If you will not be present during survey administration, you will need to either hire a firm or individuals who can work together to cover both sets of needs. There are clear advantages to hiring a firm if you have the budget, the biggest being that firms coordinate internally and balance both sets of needs, ensuring that logistics accommodate the design and vice versa. A possible drawback is that firms frequently have their own protocols, and these default procedures are usually at a lower standard than the latest protocol being used in academia. Upgrading protocols is a costly process and firms may push back against the use of stricter, or simply different, practices.
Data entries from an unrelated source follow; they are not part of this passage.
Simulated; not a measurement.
{"formula": "K3ZnNi2F9", "space_group": "P4/mmm", "property": "electric field gradients and quadrupole couplings", "method": {"name": "r²SCAN+U (U = 2.4 eV on Ni)", "program": "our DFT code", "known_error": "In our tests on 74 crystals, none a known magnet or with a U, 83 quadrupole couplings lay typically 10% from the measured ones, but small ones can be far off, and in four salts with nearly degenerate d orbitals Fe's Mössbauer splittings were mostly 1.6 to 3 times too large."}, "notes": ["The gradients are for atoms at rest. Vzz is the tensor's principal value of largest size. A coupling is the size of eQVzz/h, for the isotope's tabulated quadrupole moment Q (Stone, IAEA, INDC(NDS)-0833, 2021). A site's number counts its element's sites in the structure's order.", "The gradient at Ni is less sure than the known error says. In our repeats of gradients over 0.3 × 10²¹ V/m² that passed our other checks, our DFT code's and VASP's sizes differed by over a quarter at 17 of 48 sites of Ni and 12 of 44 of Ir, against 4% of all others.", "The gradients are those of the magnetic state, whose order, uneven filling of the orbitals or slight distortion can give a site a gradient or an asymmetry that the structure's symmetry forbids. Where it makes a site's atoms differ, the largest is given. An NQR line leaves out the hyperfine field of that order, which would split it.", "The remaining notes are on the crystal's structure and ground state.", "In our tests on five chlorides and bromides, the gap in r²SCAN with a U was up to 1.5 eV too narrow. We have tested no fluoride, whose gap may be several eV too narrow.", "r²SCAN+U can choose the wrong magnetic order, or give one to a crystal that really has none."], "structure": {"cell": {"a": 4.024, "c": 12.082}, "sites": [["K", "1a", 0, 0, 0], ["K", "2g", 0, 0, 0.3315], ["Zn", "1d", 0.5, 0.5, 0.5], ["Ni", "2h", 0.5, 0.5, 0.1661], ["F", "1c", 0.5, 0.5, 0], ["F", "2e", 0, 0.5, 0.5], ["F", "2h", 0.5, 0.5, 0.3317], ["F", "4i", 0, 0.5, 0.1661]], "relaxed_in": "r²SCAN+U (U = 2.4 eV on Ni)", "starting_structure": "a calculated one, made by putting other elements into a structure from the Materials Project or the Crystallography Open Database and relaxing it with the learned potential PET-OMat"}, "values": {"sites": {"K1": {"Vzz_1e21_V_per_m2": 0.0}, "K2": {"Vzz_1e21_V_per_m2": 0.011, "asymmetry": 0.0, "isotope": "39K", "quadrupole_coupling_size_MHz": 0.015, "highest_NQR_line_MHz": 0.008}, "Zn": {"Vzz_1e21_V_per_m2": 0.82, "asymmetry": 0.0, "Vzz_axis": "along c (towards a neighbouring F)", "isotope": "67Zn", "quadrupole_coupling_size_MHz": 2.43, "highest_NQR_line_MHz": 0.728}, "Ni": {"Vzz_1e21_V_per_m2": -0.4, "asymmetry": 0.0, "isotope": "61Ni", "quadrupole_coupling_size_MHz": 1.55, "highest_NQR_line_MHz": 0.775}, "F1": {"Vzz_1e21_V_per_m2": 10.8, "asymmetry": 0.0}, "F2": {"Vzz_1e21_V_per_m2": 9.45, "asymmetry": 0.01}, "F3": {"Vzz_1e21_V_per_m2": 9.91, "asymmetry": 0.0}, "F4": {"Vzz_1e21_V_per_m2": 10.7, "asymmetry": 0.0}}}, "ground_state": {"method": "r²SCAN+U", "program": "our DFT code", "energy_above_hull_meV_per_atom": 1, "magnetic_order": "antiferromagnetic"}, "notes_on_the_results": {"notes": ["At K1, Vzz is under 0.005 in size, and is counted as zero."]}, "run_times": {"this_property": ["Our DFT code, r²SCAN+U single point with electric field gradients (30 atoms, 100 k-points, spin-polarised): 35 s on 16 vCPUs (Intel Xeon)."]}}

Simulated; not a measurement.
{"formula": "La2Pt4GaAl", "space_group": "P-3m1", "property": "plasma frequency and Fermi velocity", "method": {"name": "r²SCAN", "program": "The DFT code and BoltzTraP2 26.3.1", "known_error": "In our tests on 28 metals, its plasma frequencies missed the measured ones by 13% in the median and were mostly too high, most of all in the magnets Fe and FeSn, at 1.7 and 2.6 times the measured."}, "notes": ["BoltzTraP2 interpolated the bands from 365 irreducible k-points. The sums over the Fermi surface are at 300 K, without spin–orbit coupling. The plasma frequency is Drude's, unscreened. All electrons are taken to have one mean free path λ, which isn't calculated. Correlations that make electrons heavier are left out."], "values": {"plasma_frequency_eV": 4.72, "rms_fermi_velocity_1e5_m_per_s": 6.26, "resistivity_times_mean_free_path_1e-16_ohm_m2": 15.0, "lowest_plasma_frequency_eV": 4.0, "highest_plasma_frequency_eV": 5.04, "resistivity_times_mean_free_path_along_best_axis_1e-16_ohm_m2": 13.4, "resistivity_times_mean_free_path_along_worst_axis_1e-16_ohm_m2": 19.8}, "structure": {"cell": {"a": 4.377, "c": 10.027}, "sites": [["La", "2d", "1/3", "2/3", 0.2484], ["Pt", "2d", "1/3", "2/3", 0.565], ["Pt", "2d", "1/3", "2/3", 0.9338], ["Ga", "1a", 0, 0, 0], ["Al", "1b", 0, 0, 0.5]], "relaxed_in": "r²SCAN", "starting_structure": "a calculated one from the Open Quantum Materials Database"}, "ground_state": {"method": "r²SCAN", "program": "dft", "energy_above_hull_meV_per_atom": 41, "magnetic_order": "none"}, "notes_on_the_results": {"notes": ["The plasma frequency is 5.04 eV in the ab plane and 4.00 along c, with a root mean square of 4.72. On their own k-mesh, these sums have 0.45 states per eV and atom at the Fermi level.", "The resistivity times λ is 13.4 × 10⁻¹⁶ Ω m² in the ab plane and 19.8 along c, with a harmonic mean of 15.0."]}, "run_times": {"this_property": ["r²SCAN single point with band energies (8 atoms, 324 k-points, bands at 60 k-points): 20 s on 4 vCPUs (Intel Xeon).", "r²SCAN single point with band energies, 4 runs (8 atoms, 324 k-points): from 10 s (bands at 165 k-points) to 12 s (bands at 320 k-points) on 16 vCPUs (AMD EPYC), summing to 42 s.", "BoltzTraP2, band interpolation and Boltzmann transport, 3 runs (8 atoms, 4 bands): from 9 s (60 irreducible k-points) to 9 s (365 irreducible k-points) on 4 vCPUs (AMD EPYC), summing to 27 s.", "Together these used 14 vCPU-minutes."]}}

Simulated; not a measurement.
{"formula": "Ta3Rh3Pd2", "space_group": "Pmmm", "property": "orbital make-up of the electronic states", "method": {"name": "r²SCAN, with Löwdin's projections of the states", "program": "our DFT code", "known_error": "In our tests on 61 crystals, our DFT code and VASP agreed within 0.05 eV on a centre and 1 point on a share nine times in ten, but another choice of orbitals often changes a share by 10 to 60% of itself, and typically moves a centre by 0.1 eV, or by 0.3 for an early metal's d and 0.7 for a metal's p."}, "notes": ["Our DFT code projects the states on free atoms' orbitals, made orthogonal by Löwdin's method, and our own script averages over energy, so counts and shares are approximate.", "A shell's centre is the mean energy of the middle 80% of its filled states, over all its element's atoms, and its marks are the means around their 10% and 90% points. Its count includes its share of the bonds, so a formally empty shell has one too.", "Energies are from the Fermi level, and states are counted down to −12 eV, or −17 for Ta 5d. A shell may have gaps between its marks, so its centre is a mean and needn't be a level. Weight in a distant band can pull a mark far out, and the centre too.", "Densities of states are of both spins, and are converged to about 5%, except beside narrow peaks and in dips. Those at the Fermi level are averaged over about 0.1 eV, so beside a steep edge they take in its tail.", "The rest of the states lies in shells that aren't named, such as most elements' outer s, or in no orbital, as between the atoms. Most metals' empty p shells aren't projected on, so their neighbours' counts and shares take in part of that weight.", "These states are calculated without spin–orbit coupling, which would split Ta 5d."], "values": {"filled_shells": {"Ta 5d": {"electrons_per_atom": 3.8, "centre_eV": -2.9, "lower_mark_eV": -5.6, "upper_mark_eV": -0.4}, "Rh 4d": {"electrons_per_atom": 8.3, "centre_eV": -3.11, "lower_mark_eV": -5.4, "upper_mark_eV": -1.2}, "Pd 4d": {"electrons_per_atom": 9.1, "centre_eV": -4.12, "lower_mark_eV": -5.6, "upper_mark_eV": -2.0}}, "states_at_the_fermi_level_per_eV_per_atom": 0.73, "mean_states_per_eV_per_atom_in_ranges_from_the_fermi_level": {"−1.5 to 0 eV": 0.72, "−0.3 to 0 eV": 0.75, "0 to 0.3 eV": 0.69, "0 to 1.5 eV": 0.74}, "shares_at_the_fermi_level_percent": {"Ta 5d": 45, "Rh 4d": 34, "Pd 4d": 12, "the rest": 10}, "states_at_the_fermi_level_per_eV_per_atom_of_its_element": {"Ta 5d": 0.87, "Rh 4d": 0.66, "Pd 4d": 0.34}}, "structure": {"cell": {"a": 3.94, "b": 3.945, "c": 7.864}, "sites": [["Ta", "1a", 0, 0, 0], ["Ta", "2r", 0, 0.5, 0.2654], ["Rh", "1c", 0, 0, 0.5], ["Rh", "1f", 0.5, 0.5, 0], ["Rh", "1h", 0.5, 0.5, 0.5], ["Pd", "2s", 0.5, 0, 0.2534]], "relaxed_in": "r²SCAN", "starting_structure": "a calculated one from the Alexandria database"}, "ground_state": {"method": "r²SCAN", "program": "our DFT code", "energy_above_hull_meV_per_atom": 87, "magnetic_order": "none"}, "notes_on_the_results": {"notes": ["Within 1.5 eV of the Fermi level the density of states, per eV and atom and averaged over about 0.1 eV, is highest (1.21) at +1.30 eV. Within 1.5 eV of the Fermi level it is lowest (0.45) at +0.65 eV."]}, "run_times": {"this_property": ["Our DFT code, r²SCAN single point with density of states (8 atoms, 405 k-points, 2,601-point k-mesh for the density of states): 32 s on 16 vCPUs (Intel Xeon)."]}}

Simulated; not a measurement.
{"formula": "Fe4N", "space_group": "Pm-3m", "property": "shifts of the vibrations at Γ with pressure", "method": {"name": "harmonic modes at Γ, from force constants by displacements in r²SCAN, in cells with 2% less and more volume, with the shape and atoms relaxed, in the same magnetic order", "program": "The DFT code, with our own scripts for the modes and their slopes", "known_error": "In our only test on a metal, Sb, the slope was nearly twice the measured one, while in 14 insulators without moments, half of 62 measured slopes, all under 10 cm⁻¹ per GPa, were met within 0.4."}, "notes": ["A Grüneisen parameter is −d ln ν/d ln V, and a slope is that times the frequency over the bulk modulus, both at zero pressure and 0 K.", "In our tests on 20 non-magnetic metals in r²SCAN, 1.5 times the k-points along each axis changed the highest line's Grüneisen parameter by 3% or less in 18, and by 10 and 14% in the other two.", "In our tests, two codes' Grüneisen parameters differed by up to 0.15 for lines above 170 cm⁻¹, and mostly by up to 0.4 for those from 90 to 150, and none under 90 was compared.", "The k-points can move a metal's low modes far: in our tests a denser mesh raised one by half in one metal, and made a large imaginary one real in another.", "The remaining notes are on the crystal's structure and ground state.", "r²SCAN can give a metal moments that are too large, or that the real one lacks, and can choose the wrong order."], "caution": "Some of these results are doubtful; see the notes after them.", "values": {"highest_mode_slope_cm-1_per_GPa": 5.8, "highest_mode_gruneisen_parameter": 1.61, "least_gruneisen_parameter_of_modes_from_50_cm-1": 1.27, "modes": [{"frequency_cm-1": 170, "symmetry": "T1u", "allowed_in": "infrared", "gruneisen_parameter": 2.27, "slope_cm-1_per_GPa": 2.0, "kinetic_energy_and_motion": "Fe 99%"}, {"frequency_cm-1": 193, "symmetry": "T2u", "allowed_in": "neither Raman nor infrared", "gruneisen_parameter": 1.48, "slope_cm-1_per_GPa": 1.4, "kinetic_energy_and_motion": "Fe 100%"}, {"frequency_cm-1": 260, "symmetry": "T1u", "allowed_in": "infrared", "gruneisen_parameter": 1.27, "slope_cm-1_per_GPa": 1.7, "kinetic_energy_and_motion": "Fe 88%"}, {"frequency_cm-1": 709, "symmetry": "T1u", "allowed_in": "infrared", "gruneisen_parameter": 1.61, "slope_cm-1_per_GPa": 5.8, "kinetic_energy_and_motion": "N 81%, Fe 19%; stretches Fe–N"}], "bulk_modulus_GPa": 197}, "measured": ["Measured: bulk modulus 155 GPa (high-pressure X-ray diffraction at room temperature)."], "structure": {"cell": {"a": 3.791}, "sites": [["Fe", "1a", 0, 0, 0], ["Fe", "3c", 0, 0.5, 0.5], ["N", "1b", 0.5, 0.5, 0.5]], "relaxed_in": "r²SCAN", "starting_structure": "a calculated one from the Materials Project"}, "ground_state": {"method": "r²SCAN", "program": "dft", "energy_above_hull_meV_per_atom": 21, "magnetic_order": "ferromagnetic"}, "notes_on_the_results": {"notes": ["If it's really a metal, free electrons largely hide the infrared lines.", "A separate calculation of its harmonic spectrum, by frozen waves, found no imaginary mode at its own wavevectors."]}, "run_times": {"this_property": ["r²SCAN relaxation in a fixed cell, 3 runs (5 atoms, 1,458 k-points, spin-polarised, 1 step): 13 s each on 4 vCPUs (AMD EPYC), summing to 39 s.", "r²SCAN finite-difference Γ-point phonons with their ground state, 3 runs (5 atoms, 1,458 k-points, spin-polarised): 63 to 74 s each on 16 vCPUs (AMD EPYC), summing to 3.5 min.", "Together these used 59 vCPU-minutes."]}}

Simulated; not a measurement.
{"formula": "YNbO4", "space_group": "C2/m", "property": "band gap", "method": {"name": "HSE06, without phonons or spin–orbit coupling, but for the values that name the coupling", "program": "dft"}, "notes": ["Coordinates of k are in the reciprocal axes of the conventional cell."], "caution": "The crystal's structure or ground state is in some doubt; see the notes after the results.", "values": {"band_gap_eV": 4.87, "gap_type": "indirect", "valence_top_at": "zone-boundary point k = (0.5, 0.5, 0)", "conduction_bottom_at": "zone-boundary point k = (0, 0, 0.5)", "least_direct_gap_eV": 5.44, "least_direct_gap_at": "zone-boundary point k = (0, 0, 0.5)", "band_gap_with_spin_orbit_eV": 4.87}, "measured": ["Measured on YNbO4 (C2/c): band gap 4.1 eV.", "Measured on YNbO4 (C2/c): band gap 4.4 eV (transmittance).", "Measured on YNbO4 (monoclinic fergusonite, C2/c): band gap 4.56 eV (powder, 300 K, diffuse reflectance).", "Measured on YNbO4 (monoclinic fergusonite, C2/c): band gap 4.55 eV (powder, UV-vis diffuse reflectance).", "Measured on YNbO4 (C2/c): optical gap 4.3 eV (luminescence excitation spectrum)."], "structure": {"cell": {"a": 13.476, "b": 3.975, "c": 7.14, "beta": 106.32}, "sites": [["Y", "4i", 0.1956, 0, 0.2866], ["Nb", "4i", 0.0974, 0, 0.7049], ["O", "4i", 0.0486, 0, 0.3682], ["O", "4i", 0.1329, 0, 0.9693], ["O", "4i", 0.2398, 0, 0.6391], ["O", "4i", 0.3778, 0, 0.3107]], "relaxed_in": "r²SCAN", "starting_structure": "a calculated one from the Open Quantum Materials Database"}, "ground_state": {"method": "r²SCAN", "program": "dft", "energy_above_hull_meV_per_atom": 116, "band_gap_eV": 3.84, "magnetic_order": "none"}, "notes_on_the_results": {"notes": ["Spin–orbit coupling doesn't change the gap in r²SCAN on this structure, and so is taken not to change HSE06's.", "The remaining notes are on the crystal's structure and ground state.", "The crystal lies 116 meV per atom above another structure of this formula, a measured one (COD 1530910) in space group C2/c."], "on_the_method": {"known_error": "In our tests on 35 oxides of early transition metals to which it gave over 4 eV, HSE06's gap was always wider than the measured one, mostly an edge of absorption, by 1.0 eV on average."}}, "run_times": {"this_property": ["HSE06 single point with band energies (12 atoms, 36 k-points, bands at 4 k-points): 12 s on 16 vCPUs (AMD EPYC).", "r²SCAN+SOC single point with band energies (12 atoms, 60 k-points, with a search for the band edges over many further k-points): 13 s on 16 vCPUs (AMD EPYC).", "Together these used 6.7 vCPU-minutes.", "Of these, the runs added for a study of the band edges with spin–orbit coupling (methods run: r²SCAN+SOC) used 3.5 vCPU-minutes.", "A calculation may also rest on runs that weren't added for it."]}}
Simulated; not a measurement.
{"formula": "SrSnO3", "space_group": "Imma", "property": "core-level shift in X-ray photoemission", "of": {"line": "Sr 3d", "reference": "strontium, in space group 225"}, "method": {"name": "r²SCAN without spin–orbit coupling, with a core electron taken out of one atom in a supercell of 80 atoms, and the valence electrons relaxed (ΔSCF). Our own script subtracts the reference crystal's result", "program": "VASP 6.6.1, with our DFT code and pydefect 0.10.1 for a charged supercell's images", "known_error": "In our tests on 16 lines of oxides with a gap, 11 shifts were 0.4 to 1.5 eV above the measured ones, by 1.1 on average, and the others, which were Ti's and those of the narrow-gap Bi₂O₂Se, were up to 0.8 below them."}, "notes": ["The hole leaves the supercell charged. The screening part includes a correction of +0.51 eV for its periodic images, with the electrons' permittivity of 3.9 to 4.0 that our DFT code gives in r²SCAN.", "Counted from the valence band's top, as the known error's measurements of such crystals are too, a shift tells as much of that top as of the atom's charge. Counted from the Fermi level, as most spectra are, the line would lie higher by up to that top's real distance from the conduction band. The top is r²SCAN's, whose error differs between kinds of state, so a small shift between two crystals with unlike tops may be the functional's.", "A positive shift is a higher binding energy than the reference's. The initial-state part is from the level's depth in the ground state, and the screening part is positive where the hole is screened less well than in the reference. Satellites, vibrations and surfaces are left out.", "The level's depth is from the crystal's own cell, and the screening part from two runs of the supercell with the same settings, with the hole and without. There the hole's atom is a species of its own, and the others may have softer PAW files.", "The reference was calculated at its measured structure.", "The remaining notes are on the crystal's structure and ground state.", "The gap in r²SCAN is typically 20 to 30% too narrow, by our tests."], "structure": {"cell": {"a": 5.717, "b": 8.051, "c": 5.763}, "sites": [["Sr", "4e", 0, 0.25, 0.4927], ["Sn", "4a", 0, 0, 0], ["O", "4e", 0, 0.25, 0.9268], ["O", "8g", 0.25, 0.0402, 0.25]], "relaxed_in": "r²SCAN", "starting_structure": "a calculated one from the Materials Project"}, "values": {"binding_energy_from_the_valence_band_top_eV": 131.2, "binding_energy_shift_eV": -3.0, "initial_state_part_eV": -4.75, "screening_part_eV": 1.75, "counted_from": "the valence band's top", "reference_counted_from": "the Fermi level"}, "ground_state": {"method": "r²SCAN", "program": "our DFT code", "energy_above_hull_meV_per_atom": 0, "magnetic_order": "none"}, "run_times": {"this_property": ["Our DFT code, r²SCAN DFPT permittivity and Born charges with their ground state (10 atoms, 5×5×5 k-mesh, 5×5×5 k-mesh for the density and further k-points of its own for the field's response): 13 s on 16 vCPUs (AMD EPYC).", "pydefect, image-charge correction: 2 s on 4 vCPUs (Intel Xeon).", "Its runs, timed or not, include those on its reference."]}}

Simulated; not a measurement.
{"formula": "Co2MnGe", "space_group": "Fm-3m", "property": "magnetocrystalline anisotropy and orbital moments", "method": {"name": "r²SCAN with spin–orbit coupling, by second variation with a local stand-in for r²SCAN's exchange–correlation kernel in the spins' response", "program": "dft", "known_error": "We haven't tested its orbital moments against measurements."}, "notes": ["Orbital moments are means over a site's atoms, within atomic spheres, in second variation, and positive where parallel to the atom's spin.", "The finest k-mesh has 729 points, with 39 empty bands and a smearing of 0.1 eV.", "The remaining notes are on the crystal's structure and ground state.", "r²SCAN can give a metal moments that are too large, or that the real one lacks, and can choose the wrong order."], "values": {"anisotropy_constant_MJ_per_m3": null, "spin_magnetisation_T": 1.27, "orbital_moments_μB": {"spins along a": {"Co": 0.021, "Mn": 0.012}}}, "measured": ["Measured: saturation magnetisation 1.307 T (bulk)."], "structure": {"cell": {"a": 5.685}, "sites": [["Co", "8c", 0.25, 0.25, 0.25], ["Mn", "4a", 0, 0, 0], ["Ge", "4b", 0.5, 0.5, 0.5]], "relaxed_in": "r²SCAN", "starting_structure": "a calculated one from the Materials Project"}, "ground_state": {"method": "r²SCAN", "program": "dft", "energy_above_hull_meV_per_atom": 0, "magnetic_order": "ferromagnetic"}, "notes_on_the_results": {"notes": ["Spin–orbit coupling is added to the collinear state by second variation. In r²SCAN the spin moments within atomic spheres are Co 1.04, Mn 3.17, Ge −0.05 μB.", "The crystal and its order are cubic, so to second order in the coupling no direction is favoured. The fourth-order constant that is left isn't calculated. In a metal it is usually some hundredths of a MJ/m³, but can be much more where an atom has a large orbital moment."]}, "run_times": {"this_property": ["r²SCAN single point with force-theorem magnetic anisotropy (4 atoms, 9×9×9 k-mesh, spin-polarised): 27 s on 4 vCPUs (Intel Xeon)."]}}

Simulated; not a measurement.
{"formula": "K5LiBi2", "space_group": "P6_3/mmc", "property": "Bader charges", "method": {"name": "r²SCAN+rVV10, with Bader's analysis of the density", "program": "our DFT code", "known_error": "In our tests on over 100 crystals, our DFT code's and VASP's mean charges of an element differed by 0.01 e in the median, and by about 0.3 e at most, in perchlorates, where our DFT code's match a calculation with all the electrons."}, "notes": ["A Bader charge is not an oxidation state: in a salt it's usually smaller, and in an alloy it also counts how the atoms share the space.", "Our own script averages the atoms' charges, and gives any maximum of the density on a bond between two like atoms of a non-metal or metalloid to those atoms.", "The values leave out spin–orbit coupling.", "The remaining notes are on the crystal's structure and ground state.", "The ground state's two gaps alone don't show whether spin–orbit coupling has inverted the bands.", "Without spin–orbit coupling, the gap in r²SCAN+rVV10 of a compound of Pb, Bi or Po can be far wider than the real one, as it is in PbTe and Bi₂Te₃.", "With spin–orbit coupling a gap in r²SCAN+rVV10 is usually too narrow, unless the bands are inverted, so it needn't be nearer the real one than the gap without."], "structure": {"cell": {"a": 6.117, "c": 20.677}, "sites": [["K", "2c", "1/3", "2/3", 0.25], ["K", "4e", 0, 0, 0.1349], ["K", "4f", "1/3", "2/3", 0.0517], ["Li", "2d", "1/3", "2/3", 0.75], ["Bi", "4f", "1/3", "2/3", 0.6218]], "relaxed_in": "r²SCAN+rVV10", "starting_structure": "a calculated one from the Alexandria database"}, "values": {"mean_charges_e": {"K": 0.71, "Li": 0.83, "Bi": -2.2}, "mean_basin_volumes_Å3": {"K": 28.6, "Li": 5.1, "Bi": 91.4}}, "ground_state": {"method": "r²SCAN+rVV10", "program": "our DFT code", "energy_above_hull_meV_per_atom": 23, "magnetic_order": "none"}, "run_times": {"this_property": ["Our DFT code, r²SCAN+rVV10 single point with Bader charges (16 atoms, 72 k-points): 59 s on 4 vCPUs (Intel Xeon)."]}}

If you will be present during enumeration but you have a small budget, or do not feel you could manage the entire implementation (administration and design) yourself, a good alternative is to hire a field coordinator from a survey or research firm on a consultant basis. This person can help with administration while you take on the design-related work. Additionally, hiring someone for administration locally can do a lot to help with cross-cultural management. The types of management procedures that might work to motivate or sanction employees in the US may not work in another context, so someone who knows what is acceptable and effective can add a lot of value.
When setting up contracts with local firms it is important to get the incentives right—thorough and good work should also be the most profitable for the firm. You can do a lot to set expectations and incentives in the contract. For example, pay on delivery where possible (although it is customary to pay some costs upfront to cover fixed expenses like transport and early salaries). You can also choose to impose financial penalties for late or low-quality data, but be sure to make these requirements clear up front and provide specific rules for what constitutes low-quality work and how late penalties will be assigned.
In addition to direct costs, it is reasonable for a local firm to charge overhead. This can vary from context to context, and it is best to check against the budgets of other similar projects to make sure the rate is reasonable.
As you prepare to begin survey implementation, the first and most important part of the survey is budgeting expected costs. It’s important to be thorough and detailed in putting together your budget; it will be critical throughout implementation and will be closely considered by potential funders.
The total cost of a survey is the sum of fixed costs, like transportation and equipment costs, and variable expenses like salaries, per diems, and administration costs. See the attached budget template for an overview of typical costs and notes on how to estimate them.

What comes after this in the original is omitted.